DFCon: Attention-Driven Supervised Contrastive Learning for Robust Deepfake Detection

Shanto, MD Sadik Hossain, Dihan, Mahir Labib, Ghosh, Souvik, Anonto, Riad Ahmed, Chowdhury, Hafijul Hoque, Muhtasim, Abir, Ahsan, Rakib, Hassan, MD Tanvir, Sojib, MD Roqunuzzaman, Hakim, Sheikh Azizul, Rahman, M. Saifur

arXiv.org Artificial Intelligence 

This report presents our approach for the IEEE SP Cup 2025: Deepfake Face Detection in the Wild (DFWild-Cup), focusing on detecting deepfakes across diverse datasets. Our methodology employs advanced backbone models, including MaxViT, CoAtNet, and EVA-02, fine-tuned using supervised contrastive loss to enhance feature separation. These models were specifically chosen for their complementary strengths. Integration of convolution layers and strided attention in MaxViT is well-suited for detecting local features. In contrast, hybrid use of convolution and attention mechanisms in CoAtNet effectively captures multi-scale features.
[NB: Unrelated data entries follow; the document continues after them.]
Formula & Symmetry & Case & Functional & Remark & Work function [eV] \\
\hline
La2Fe3 & P-3m1 & (10-10) surface, 10.5 Å film & HSE06 & doubtful & 3.00 \\
Au3Rh2Zn4 & P-3m1 & (10-10) surface, d_slab = 3.7 Å & r²SCAN+D3(BJ)+SOC & - & 4.65 \\
CaZn3Ga & I4mm & (100) surface, 6.3 Å film & HISS & - & 3.85 \\
Mn2SSe2 & R-3m & two-dimensional crystal, 1-layer slab & HSE06 & - & 5.91 \\
LaP2Sc & R-3m & (11-20) surface, d_slab = 11.9 Å & WC & - & 3.63 \\
CGe4Si5 & Cm & (0 1 0) surface, d_slab = 5.6 Å & LDA & doubtful & 4.96 \\
SeTi2 & C2/m & (1 0 0) surface, d_slab = 20.6 Å & HSE06 & - & 4.22 \\
NbRh3 & Pm-3m & (3 1 1) surface, d_slab = 3.5 Å & GGA-PBEsol & - & 4.50 \\
Ni3Sr2 & P-3m1 & (10-10) surface, d_slab = 3.5 Å & HSE03 & doubtful & 3.08 \\
CuRhTi & I4mm & (1 1 0) surface, d_slab = 8.9 Å & GGA-PBEsol & - & 4.58 \\
eta-AuSn4 & Ccce & (0 1 0) surface, d_slab = 5.9 Å & HSEsol & - & 3.83 \\
HfN2TiZr2 & Amm2 & (0 1 0) surface, d_slab = 15.2 Å & r²SCAN & - & 3.31 \\
SrCuGe & I41md & (110) surface, 12.1 Å film & optB88-vdW & - & 3.54 \\
Al5Co2NiRu2 & - & thin film exposing the (11-20) face, film thickness ~8 Å, plane indexed on the ordered lattice, Cu replacing the outermost Al atoms & r²SCAN & doubtful & 4.75 \\
Fe2Zr3Si4 & C2/m & (010) surface, 3.9 Å film & LDA & doubtful & 3.65 \\
HfSeTe & Cm & two-dimensional crystal, 1-layer slab & rVV10 & - & 4.89 \\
First-principles data

crystal & symmetry & case & theory & remark & result \\
\hline
RuSi & Pm-3m & in tension along [111], other stresses relaxed & DFT-r2SCAN & - & lateral strain normal to both the tensile axis and [1$\bar{1}$0] at 1% elongation -0.4 %; lateral strain normal to both the tensile axis and [1$\bar{1}$0] at 2.5% elongation -0.8 %; lateral strain normal to both the tensile axis and [1$\bar{1}$0] at 5% elongation -1.6 %; lateral strain normal to both the tensile axis and [1$\bar{1}$0] at 7.5% elongation -2.2 % \\
amorphous SiO2 with 4.1 OH per nm² & - & reaction O-H* + MoCl5 → O-MoCl4* + HCl at a full inhibitor layer of benzotriazole (bound by benzotriazole + OH* → C6H4N3* + H2O; 2.1 per nm²), less one molecule per cell,, 1.45 nm² cell, gas at 10 Pa & transition-state theory on HSE06-D3(BJ)//r2SCAN+rVV10 & not checked against measurements; one patch of a glass that a learned potential made; the reference layer relaxed to a lower form; the slab has a lower form; with estimated vibrations & common logarithm of the net per-site reaction rate in s⁻¹ at 250 °C, competition from other reactions ignored 1.1; common logarithm of the net per-site reaction rate in s⁻¹ at 400 °C, competition from other reactions ignored 0.6; common logarithm of the net per-site reaction rate in s⁻¹ at 550 °C, competition from other reactions ignored 0.4 \\
a 5-atom Au cluster on bare TiN(111), ending in Ti & - & lowest form found, unreacted with the surface & DFT-PBEsol & the same calculation in r2SCAN+rVV10 missed its lab check; includes a change of the slab's own moment; the slab's magnetism may be an artefact & formation energy per metal atom (reference: bulk metal) -0.88 eV; binding energy per atom relative to free atoms (positive = bound) 4.61 eV; fragmentation energy, N → 3 + 2 atoms, both fragments adsorbed 0.14 eV \\
InGaZnO$_4$ (amorphous) & - & O atom (bonded to 1 Ga and 2 Zn; 2.97 Å from the defect) at interstitial H (charge +1; as a hydroxyl; nearest metals Ga at 2.4 Å, In at 2.6 Å, Ga at 2.8 Å, Ga at 2.9 Å and Zn at 3.0 Å) & LAK on r2SCAN geometries & such values missed their lab check; a learned potential made the glass; includes a lasting rearrangement of the glass & electric quadrupole coupling constant C_Q of the O-17 nucleus 4.68 MHz \\
tungsten monocarbide & P$\bar{6}$m2 & Ni impurity, Δμ$_i$ ≤ 0 and vacancy E$_f$ ≥ 0 as the only bounds on the rich limits, no limits from other compounds & DFT-r2SCAN & this method missed its lab check & equilibrium activation energy Q for diffusion via W vacancies in the W-rich limit, measured from its lowest-energy site 9.33 eV; equilibrium activation energy Q for diffusion via C vacancies in the W-rich limit, measured from its lowest-energy site 6.31 eV; equilibrium activation energy Q for diffusion via W vacancies in the C-rich limit, measured from its lowest-energy site 8.87 eV; equilibrium activation energy Q for diffusion via C vacancies in the C-rich limit, measured from its lowest-energy site 7.69 eV \\
Si-Si bond oxidation by H$_2$O$_2$ in water (silicon cluster model SiHF$_2$-SiH$_3$) & - & with 3 extra water molecules treated explicitly, 1 mol L⁻¹ etchant, oxidation via a multistep mechanism & B3LYP-D4/C-PCM & this method missed its lab check & free energy rise between the two structures that determine the ωB97M-V barrier (25 °C) 54.3 kJ/mol \\
gaseous Pt(OH)2 & - & name: dihydroxoplatinum & ωB97X-D3(BJ) & a ground state's spin is unsure & platinum–oxygen distance (centre to ligand) 1.867 Å; ∠O–Pt–O 180 degrees \\
Cl + Mn system (two neutral atoms in free space) & - & classical trajectories on the repulsive branch of the lowest potential curve found, at the stated c.m. energy & scalar-relativistic ωB97M-V & not checked against measurements & cross section for momentum transfer at an energy of 100 eV 3.10 Å²; cross section for momentum transfer at an energy of 300 eV 1.83 Å²; cross section for momentum transfer at an energy of 1000 eV 0.923 Å²; cross section for momentum transfer at an energy of 3000 eV 0.428 Å² \\
gas-phase reaction WCl(OH)5 → W(OH)5 + Cl & - & - & a collision-limit estimate on ωB97M(2)//PBE0-D3(BJ) & not checked against measurements & upper bound on log10(k∞/s⁻¹) at 200 °C -13.7; upper bound on log10(k∞/s⁻¹) at 300 °C -8.4; upper bound on log10(k∞/s⁻¹) at 400 °C -4.7 \\
gas-phase dissociation CH2FCHF → CHF=CHF + H & - & parent molecule: 1,2-difluoroethyl radical & ωB97M-V//ωB97X-D3(BJ) & not checked against measurements & bond dissociation energy (BDE) at 0 K 1.62 eV \\
interstitial H in amorphous In-Ga oxide (In:Ga = 1:2) & - & 180-atom sample no. 2 & DD-PBE0 + transition-state theory with r2SCAN prefactors & a learned potential made the glass; the activation energy is too high, to judge by measurements & activation energy of the defect's diffusivity at charge +1, 100 to 400 °C 1.30 eV; log₁₀(D₀ / cm² s⁻¹) for charge state +1, 100–400 °C -1.1 \\
bare, unpassivated (110) RuAl & - & surface Ru atom (bonded to 6 Al and 4 Ru, and to C and O of the adsorbate; 0.1 Å above the adsorbate-free surface's top heavy atom; one of 3 alike) beside intact adsorbed Mo(CO)6, surface coverage 1.00 nm⁻² & RPBE ΔSCF on r2SCAN+rVV10 geometries & its lab check passed, but had no case like this; its calibration, in a metal, may not carry over; at best metastable, as a reacted form is lower & Ru 3d5/2 binding energy (referenced to the Fermi level, calibrated to one measured line) 278.97 eV \\
pristine Ir(111) & - & N atom (in NH2; bonded to 2 H, and to 2 Ir of the surface; one of 2 alike) of the adsorbed product of the step N2H4 → NH2* + NH2* (N2H4 dissociates at its N-N bond), surface coverage 0.98 nm⁻² & r2SCAN+rVV10 & the product may have lower forms & r(N-H) 1.02 Å; d$_{min}$(N_ads–Ir_surf) 2.06 Å; maximum bond length r$_{max}$(N–Ir_surf) 2.10 Å; height relative to the topmost heavy atom of the surface before adsorption 1.8 Å \\
zinc blende Al0.83Sc0.17N with In on 16.7% of the cation sites & - & stress-free, one quasi-random Al32Sc8In8N48 cell & DFT-PBEsol & not checked against measurements & a 4.552 Å \\
cyclo-C(CH$_2$CH$_3$)CH$_2$CH$_2$CHCHCH adsorbed on Ru(0001) & - & - & rev-vdW-DF2 & - & ΔZPE_ads -0.08 eV; net charge of the adsorbed species by Bader analysis -0.32 e; work function change upon adsorption at one adsorbate per 1.02 nm² -1.28 eV; largest harmonic frequency of the adsorbed species 3043 cm⁻¹ \\
MoN & Pnma & neutral Mo vacancy, rich limits set by the pure elements or spontaneous vacancies, ignoring other compounds & RPBE on r2SCAN geometries & not checked against measurements; the perfect host can distort, which makes this less sure & formation energy under Mo-rich conditions 0.53 eV; formation energy under N-rich conditions 0.09 eV \\
gaseous Ni(dmamp)2 & - & dmamp: 1-dimethylamino-2-methyl-2-propoxo & PBE0-D3(BJ) & a ground state's spin is unsure & Ni-L bond length (L bound through O) 1.832 Å; Ni-L bond length (L bound through N) 1.949 Å; IAO net atomic charge on the central nickel atom 0.95 e; atoms-in-molecules (AIM) charge of the central Ni atom 1.00 e \\
gas-phase ion-pair formation e⁻ + GaCpMe → GaCp⁺ + CH3⁻ + e⁻ & - & - & B2GP-PLYP-D3(BJ)//ωB97X-D3(BJ) & not checked against measurements & thermodynamic threshold (T = 0 K) 8.44 eV \\
freestanding (210)-oriented antipolar Pbca ZrO$_2$ thin film with a thickness of 3 cation layers & - & 10.1 x 5.3 x 5.1 Å reference cell for hkl, uncovered surfaces & r2SCAN+rVV10 & not checked against measurements; it may have no barrier to the lower form; only metastable & tensile (+) or compressive (−) surface stress along the cell's 5.08 Å axis -1.55 N/m; transverse surface stress (90° to the 5.08 Å cell axis, tensile > 0) 2.87 N/m; absolute in-plane shear surface stress parallel to the 5.08 Å cell edge 0.08 N/m \\
magnesium monoxide & - & substitutional aluminum on the magnesium site (Al$_\text{Mg}$), charge state +1, free-carrier scattering neglected, defect concentration 1 × 10²⁰ cm⁻³ & r2SCAN + T-matrix and Boltzmann transport & this method missed its lab check on dopants that give free carriers; the defect's scattering is probably a little low & phonon thermal conductivity k$_{ph}$ at 300 K for a Casimir length of 20 nm 18.5 W m-1 K-1; phonon thermal conductivity k$_{ph}$ at 300 K for a Casimir length of 100 nm 30.3 W m-1 K-1; phonon thermal conductivity k$_{ph}$ at 300 K for a Casimir length of 1000 nm 41.3 W m-1 K-1 \\
gaseous BBr2 & - & name: boron dibromide & ωB97X-D3(BJ) & - & boron–bromine distance (centre to ligand) 1.878 Å; ∠Br–B–Br 126 degrees \\
bare Al(100) & - & removal of one surface atom as Al(g), 1.27 nm² cell & r2SCAN+rVV10 & not checked against measurements; an upper bound & removal energy at the easiest site found, with any ligands taken from the surface 4.15 eV \\
amorphous Al$_2$O$_3$ with 7.2 OH/nm² & - & reaction O-[C3H9Si]* + MoCl5 → O-MoCl4* + [C3H9Si]Cl at a full inhibitor layer of (dimethylamino)trimethylsilane (bound by SiMe3(NMe2) + H* → SiC3H9* + C2H7N; 2.7 per nm²), less one molecule per cell,, 1.11 nm² periodic slab, gas held at 10 Pa & transition-state theory on HSE06-D3(BJ)//r2SCAN+rVV10 & not checked against measurements; one patch of a glass that a learned potential made; the slab has a lower form; with estimated vibrations & common logarithm of the net per-site reaction rate in s⁻¹ at 250 °C, competition from other reactions ignored -2.2; common logarithm of the net per-site reaction rate in s⁻¹ at 400 °C, competition from other reactions ignored 0.0; common logarithm of the net per-site reaction rate in s⁻¹ at 550 °C, competition from other reactions ignored 0.0 \\
cobalt metal & P6$_3$/mmc & isolated 0.79 nm thick (0001) slab, 4-layer slab at 300 K, current in the [11$\bar{2}$0] direction & DFT-PBEsol & not checked against measurements; a lower magnetic state may have been missed & width-normalized ballistic conductance 12.6 G₀/nm; ballistic Landauer conductance per cross-sectional area G/A 1.24 ×10¹⁵ S/m²; per-area ballistic conductance ratio (G/A)/(G/A)_bulk 1.11; ratio of electrical conductivity to that of the bulk for a common constant relaxation time 1.31; majority-spin fraction of the ballistic conductance 44 % \\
When gaseous NbOCl3 (name: trichlorooxoniobium) is calculated with ωB97M-V//ωB97X-D3(BJ), the Nb 4d character of the added electron's orbital in the geometry-optimised anion is 69 %, the Cl 3p character of the added electron's orbital in the geometry-optimised anion is 22 %, the added-electron orbital character not attributable to occupied free-atom shells (geometry-optimized anion) is 6 % and the root-mean-square (RMS) radius of the orbital occupied by the extra electron in the geometry-optimized anion is 1.6 angstrom.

Simulation summary

hexagonal palladium silicide, (10-10) surface, 5.6 Å thick film by r2SCAN meta-GGA (remark: doubtful: it includes the strain energy of another functional's geometry) => surface formation energy 1.59 J m⁻²
L12 Ni3Pt, (111) surface, 6.3 Å thick film by PET-OMat-S (machine-learned potential) => surface formation energy 1.85 J m⁻²
Pd2CaAs2 (I4/mmm), (100) surface, 6.4 Å thick film by r2SCAN meta-GGA => surface formation energy 0.90 J m⁻²
TiMoNH (R3m), (11-20) surface, 8.9 Å film by PET-OMat-S (machine-learned potential) => surface formation energy 2.15 J m⁻²
CdAg (Pm-3m), (110) surface, 4.7 Å thick film by DFT (PBEsol) => surface formation energy 0.82 J m⁻²
L12 Zn3Nb, (111) surface, 9.1 Å thick film by PW91 (remark: doubtful: it includes the strain energy of another functional's geometry) => surface formation energy 1.75 J m⁻²
CdO (Fm-3m), (110) surface, 9.9 Å film by BLYP (remark: doubtful: it includes the strain energy of another functional's geometry) => surface formation energy 0.90 J m⁻² [experimental value: CdO (Fm-3m): mean surface energy 0.5 J/m² (rough surface enthalpy from heat of dissolution of powder, heat of solution calorimetry)]
NaCl-type barium sulfide, (110) surface, 13.3 Å thick film by SevenNet-l3i5 (machine-learned potential) => surface formation energy 0.57 J m⁻²
β-mercury, (110) surface, 13.4 Å thick film by DFT-LDA (remark: doubtful: it includes the strain energy of another functional's geometry) => surface formation energy 0.40 J m⁻²
HfSiC2 (P63mc), (11-20) surface, 8.3 Å thick film by DFT-LDA (remark: doubtful: it includes the strain energy of another functional's geometry) => surface formation energy 1.72 J m⁻²
MnP-type palladium monosilicide (Pnma), (010) surface, 6.9 Å thick film by DFT (PBEsol) (remark: doubtful: it includes the strain energy of another functional's geometry) => surface formation energy 1.63 J m⁻²
CdZnTe2 (I-42d), (110) surface, 11.1 Å film by MS2 (remark: doubtful: it includes the strain energy of another functional's geometry) => surface formation energy 0.30 J m⁻²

| Formula | Space group | System | Theory | Remark | Result |
|---|---|---|---|---|---|
| VSi2 | P6222 | V on Si's site | PBEsol + dilute-defect thermodynamics with r²SCAN vibrations | not checked against measurements | lg c_d at thermal equilibrium, 400 °C, stoichiometric material, c_d per lattice site -14.9; log10 of the equilibrium defect site fraction (per lattice site) at 400 °C, 0.2 at.% Si excess -33.1; log10 of the equilibrium defect site fraction (per lattice site) at 400 °C, 0.2 at.% V excess -2.7 |
| Al3Zr | Pm-3m | interstitial Al, in an open site, not as a dumbbell, lowest such form found | PBEsol + dilute-defect thermodynamics with r²SCAN vibrations | not checked against measurements | lg c_d at thermal equilibrium, 400 °C, stoichiometric material, c_d per lattice site -25.3; log10 of the equilibrium defect site fraction (per lattice site) at 400 °C, 0.2 at.% Al excess -24.2; log10 of the equilibrium defect site fraction (per lattice site) at 400 °C, 0.2 at.% Zr excess -26.2 |
| hexagonal palladium silicide (Pd2Si) | P-62m | palladium-on-silicon antisite, site of multiplicity 2 and symmetry -6.., lowest such form found | r²SCAN + dilute-defect thermodynamics with r²SCAN vibrations | not checked against measurements; the vibrations may not be converged with the k-points; the crystal distorts easily, so it may depend on the cell; may be far off, as the crystal is nearly unstable | lg c_d at thermal equilibrium, 400 °C, stoichiometric material, c_d per lattice site -11.6; log10 of the equilibrium defect site fraction (per lattice site) at 400 °C, 0.2 at.% Pd excess -2.9; log10 of the equilibrium defect site fraction (per lattice site) at 400 °C, 0.2 at.% Si excess -21.6 |
| Al3Sc | Pm-3m | interstitial Al, Al-Al dumbbell on Al's site, oriented about ⟨100⟩ | r²SCAN + dilute-defect thermodynamics with r²SCAN vibrations | not checked against measurements | lg c_d at thermal equilibrium, 400 °C, stoichiometric material, c_d per lattice site -20.0; log10 of the equilibrium defect site fraction (per lattice site) at 400 °C, 0.2 at.% Al excess -17.6; log10 of the equilibrium defect site fraction (per lattice site) at 400 °C, 0.2 at.% Sc excess -22.3 |
| HfSi2 | Cmcm | Hf vacancy | PBEsol + dilute-defect thermodynamics with r²SCAN vibrations | the same calculation in r2SCAN missed its lab check on diffusion in compounds | lg c_d at thermal equilibrium, 400 °C, stoichiometric material, c_d per lattice site -7.0; log10 of the equilibrium defect site fraction (per lattice site) at 400 °C, 0.2 at.% Hf excess -15.9; log10 of the equilibrium defect site fraction (per lattice site) at 400 °C, 0.2 at.% Si excess -2.5 |
| trigonal Pd2Al3 | P-3m1 | native palladium interstitial, in an open site, not as a dumbbell, lowest such form found | RPBE + dilute-defect thermodynamics with r²SCAN vibrations | not checked against measurements | lg c_d at thermal equilibrium, 400 °C, stoichiometric material, c_d per lattice site -3.2; log10 of the equilibrium defect site fraction (per lattice site) at 400 °C, 0.2 at.% Al excess -3.7; log10 of the equilibrium defect site fraction (per lattice site) at 400 °C, 0.2 at.% Pd excess -2.5 |
| hexagonal tantalum disilicide (TaSi2) | P6_222 | missing silicon atom | PBEsol + dilute-defect thermodynamics with r²SCAN vibrations | the same calculation in r2SCAN missed its lab check on diffusion in compounds | lg c_d at thermal equilibrium, 400 °C, stoichiometric material, c_d per lattice site -15.2; log10 of the equilibrium defect site fraction (per lattice site) at 400 °C, 0.2 at.% Si excess -21.6; log10 of the equilibrium defect site fraction (per lattice site) at 400 °C, 0.2 at.% Ta excess -8.7 |
| cubic trinickel silicide (Ni3Si) | Pm-3m | native silicon interstitial, Si-Ni dumbbell on Ni's site, oriented about ⟨100⟩ | PBEsol + dilute-defect thermodynamics with r²SCAN vibrations | not checked against measurements; uses lower magnetic states in which it wasn't relaxed | lg c_d at thermal equilibrium, 400 °C, stoichiometric material, c_d per lattice site -29.5; log10 of the equilibrium defect site fraction (per lattice site) at 400 °C, 0.2 at.% Ni excess -33.8; log10 of the equilibrium defect site fraction (per lattice site) at 400 °C, 0.2 at.% Si excess -25.2 |
| tetragonal Ru2Al3 | I4/mmm | ruthenium-on-aluminum antisite, site of multiplicity 4 and symmetry 4mm | PBEsol + dilute-defect thermodynamics with r²SCAN vibrations | not checked against measurements; uses lower magnetic states in which it wasn't relaxed | lg c_d at thermal equilibrium, 400 °C, stoichiometric material, c_d per lattice site -14.2; log10 of the equilibrium defect site fraction (per lattice site) at 400 °C, 0.2 at.% Al excess -25.5; log10 of the equilibrium defect site fraction (per lattice site) at 400 °C, 0.2 at.% Ru excess -2.8 |
| orthorhombic Cu3Al | Pmmn | native aluminum interstitial, in an open site, not as a dumbbell, lowest such form found, with the a axis shorter than b | RPBE + dilute-defect thermodynamics with r²SCAN vibrations | not checked against measurements | lg c_d at thermal equilibrium, 400 °C, stoichiometric material, c_d per lattice site -20.9; log10 of the equilibrium defect site fraction (per lattice site) at 400 °C, 0.2 at.% Al excess -20.8; log10 of the equilibrium defect site fraction (per lattice site) at 400 °C, 0.2 at.% Cu excess -21.1 |
| orthorhombic lutetium monosilicide (LuSi) | Cmcm | native lutetium interstitial, in an open site, not as a dumbbell, lowest such form found | r²SCAN + dilute-defect thermodynamics with r²SCAN vibrations | not checked against measurements | lg c_d at thermal equilibrium, 400 °C, stoichiometric material, c_d per lattice site -48.8; log10 of the equilibrium defect site fraction (per lattice site) at 400 °C, 0.2 at.% Lu excess -36.1; log10 of the equilibrium defect site fraction (per lattice site) at 400 °C, 0.2 at.% Si excess -57.3 |
| PtAl | P213 | Al on Pt's site paired with interstitial Pt, lowest such form found | RPBE + dilute-defect thermodynamics with r²SCAN vibrations | not checked against measurements | lg c_d at thermal equilibrium, 400 °C, stoichiometric material, c_d per lattice site -27.6; log10 of the equilibrium defect site fraction (per lattice site) at 400 °C, 0.2 at.% Al excess -21.9; log10 of the equilibrium defect site fraction (per lattice site) at 400 °C, 0.2 at.% Pt excess -31.4 |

Robust pretraining with masked image modeling of EVA-02 excels at capturing global features. After training, we freeze the parameters of these models and train the classification heads. Finally, a majority voting ensemble is employed to combine the predictions from these models, improving robustness and generalization to unseen scenarios. The proposed system addresses the challenges of detecting deepfakes in real-world conditions and achieves a commendable accuracy of 95.83% on the validation dataset.